Morrisons has placed up to 200 head office jobs at risk as Britain’s fifth-largest supermarket leans harder on artificial intelligence and automation to rein in costs and shore up a balance sheet still groaning under private equity debt.
The Bradford-based grocer confirmed to staff on Monday that a fresh round of restructuring would hit roughly 8 per cent of the workforce at its Hilmore House headquarters, with the cuts spread across every department.

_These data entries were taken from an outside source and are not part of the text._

Simulation summary

r2SCAN+SOC predicts that the Ti-W-Cu-Rh compound TiWCu2Rh2 (Imm2) has a formation energy per atom of -0.01 eV atom⁻¹.
HSE06 predicts that Ga5NAs3Sb (R3m) (remark: doubtful: it includes the strain energy of another functional's geometry) has a formation energy per atom of -0.18 eV atom⁻¹.
MACE-MPA-0 (machine-learned potential) predicts that the cadmium tin oxide Cd4SnO5 (I4/mmm) has a formation energy per atom of -1.12 eV atom⁻¹.
r2SCAN predicts that the lead mercury telluride PbHgTe2 (C2/m) (ordered C2/m structure) has a formation energy per atom of -0.25 eV atom⁻¹.
RPA@r2SCAN predicts that NbRe2S4Se2 (P3m1) has a formation energy per atom of -0.54 eV atom⁻¹.
MACE-MPA-0 (machine-learned potential) predicts that the titanium palladium silicide Ti3Pd4Si4 (Immm) has a formation energy per atom of -0.71 eV atom⁻¹.
TM gives FeRh4In5 (P4/mmm) (remark: doubtful: it includes the strain energy of another functional's geometry) a formation energy per atom of -0.38 eV atom⁻¹.
mBEEF predicts that the magnesium lead mercury telluride Mg2PbHg4Te7 (R3m) (remark: doubtful: it includes the strain energy of another functional's geometry) has a formation energy per atom of -0.47 eV atom⁻¹.
r2SCAN predicts that Zr4AsP3 (Pm-3m) has a formation energy per atom of -1.45 eV atom⁻¹.
LDA predicts that Sn2PtS3Se3 (P3m1) (remark: doubtful: it includes the strain energy of another functional's geometry) has a formation energy per atom of -0.42 eV atom⁻¹.
PET-OMat-S (machine-learned potential) gives the Pd-Ni-Sn compound Pd4Ni3Sn2 (C2/m) a formation energy per atom of -0.29 eV atom⁻¹.
r2SCAN predicts that the Fe-Al-Ga compound Fe9Al2Ga (C2/m) (ordered C2/m structure) (remark: doubtful: it includes the strain energy of another functional's geometry) has a formation energy per atom of -0.10 eV atom⁻¹.
HSE06 predicts that Nb3Si5C8 (P3m1) (remark: doubtful: it includes the strain energy of another functional's geometry) has a formation energy per atom of 0.03 eV atom⁻¹.
PET-OMat-S+D3(BJ) (machine-learned potential) gives In4Al2SbAs5 (P3m1) a formation energy per atom of -0.16 eV atom⁻¹.
r2SCAN+rVV10 predicts that the Re-Ag compound Re2Ag (Fmmm) has a formation energy per atom of 0.46 eV atom⁻¹.
r2SCAN gives Ag2CdSnS2Se2 (P1) a formation energy per atom of -0.35 eV atom⁻¹.
AM05 gives the lead mercury tin telluride Pb2HgSnTe4 (R3m) (remark: doubtful: it includes the strain energy of another functional's geometry) a formation energy per atom of -0.29 eV atom⁻¹.
PET-OMat-S (machine-learned potential) predicts that the cadmium beryllium zinc sulfide CdBeZn2S4 (I-42m) has a formation energy per atom of -0.82 eV atom⁻¹.
PBEsol predicts that the Fe-Co-Pd-Ni compound Fe7Co5PdNi (P4mm) has a formation energy per atom of 0.01 eV atom⁻¹.
rSCAN gives A15 V3Sn (Pm-3n) (remark: doubtful: it includes the strain energy of another functional's geometry) a formation energy per atom of -0.10 eV atom⁻¹. Experiment gives it a formation enthalpy of -66.9 kJ/mol (cubic, 298 K).
r2SCAN+rVV10 gives LaScPtCoZn4 (Amm2) a formation energy per atom of -0.40 eV atom⁻¹.
PBEsol gives the lead chromium sulfide PbCrS2 (P4/nmm) a formation energy per atom of -0.40 eV atom⁻¹.
WC gives the rubidium bismuth sulfide RbBiS2 (R3m) a formation energy per atom of -0.80 eV atom⁻¹.
PET-OMat-S (machine-learned potential) predicts that the chromium zirconium niobium nitride CrZr2NbN4 (I-4m2) has a formation energy per atom of -1.21 eV atom⁻¹.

It is the latest and arguably most pointed intervention yet in a wider efficiency drive that has been running since last year.
A company spokesman said the proposals were part of a longer-term plan to streamline processes, automate manual tasks and “capitalise on the potential of data and artificial intelligence to improve performance”. In plain English, fewer humans in head office, more algorithms doing the heavy lifting.

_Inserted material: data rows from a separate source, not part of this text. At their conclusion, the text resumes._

First-principles data

Formula  Space group  Theory  Long-time d-shell moment in the paramagnet (maximum over sites) [μB]  max. instantaneous d moment [μB]  Mass enhancement factor
Co3Cu  P6_3/mmc  PBEsol+DMFT  0.985  1.645  2.891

First-principles data

formula & space group & measured & method & elastic constant C33 [GPa] & elastic constant C44 [GPa] & elastic constant C66 [GPa] \\
\hline
NdPO4 & P21/c & - & B3LYP & 170 & 55.6 & 52.2 \\
LaRu4P12 & Im-3 & - & RPBE & 279 & 101 & 101 \\
NH₄Cl phase III & - & - & vdW-DF3-opt2 & 48.6 & 15.8 & 15.8 \\
cubic Be₂C & Fm3̄m, #225 & - & r²SCAN+D3 & 621 & 223 & 223 \\
KI & Fm-3m & C44 3.7 GPa (295 K) & revTPSS & 24.3 & 3.6 & 3.6 \\
zircon-type DyVO₄ & - & C66 15 GPa (tetragonal I4_1/amd, 298 K, Brillouin scattering) & AM05 & 318 & 46.0 & 18.8 \\
spinel CdCr2Se4 & Fd-3m & - & HSEsol & 106 & 39.7 & 39.7 \\
rock-salt RbI & Fm3̄m, #225 & C44 2.9 GPa (rocksalt, low-temperature limit) & GGA-PBEsol & 27.4 & 2.8 & 2.8 \\
hexagonal CrH & P63/mmc & - & OFR2 & 497 & 199 & 135 \\
orthorhombic NiSi & Pnma, #62 & - & OFR2 & 253 & 116 & 137 \\
BaB6 & Pm-3m & - & BLYP & 357 & 102 & 102 \\
huanzalaite (MgWO₄) & - & - & MS2 & 295 & 77.0 & 46.2 \\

DFT results

alpha-trigermanium tetranitride, S_N (site 3 of 4), on 1 of 16 sublattice sites | r2SCAN meta-GGA | unit-cell edge length a: 8.266 angstrom | cell length c: 6.020 angstrom | doped-site bond distance d_avg, averaged over the 3 nearest neighbours: 2.344 angstrom | relative change in mean atomic volume: 2.951 %
zinc-blende InP (F-43m) | GGA-PBEsol | unit-cell edge length a: 5.881 angstrom | theoretical density: 4.761 g cm⁻³ | average nearest-neighbor distance: 2.546 angstrom | mean nearest-neighbour (NN) distance of indium for a coordination number of 4: 2.546 angstrom [expt.: a = 5.87 Å (300 K), density 4.79 g/cm³ (cubic)]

The news, first reported by trade title Better Retailing, lands less than a month after Morrisons confirmed it would make its entire convenience buying and operations teams redundant and relocate its general merchandise staff to a new office more than an hour’s drive away, a move that affected around 100 employees.
For Morrisons, an SME-built business that grew out of a Bradford market stall to become a national multiple of roughly 500 supermarkets and a clutch of convenience stores, the squeeze is familiar territory. The chain has struggled since Clayton Dubilier & Rice, the American private equity group, took it private in 2021 in a transaction that piled £6.6 billion of debt onto its balance sheet.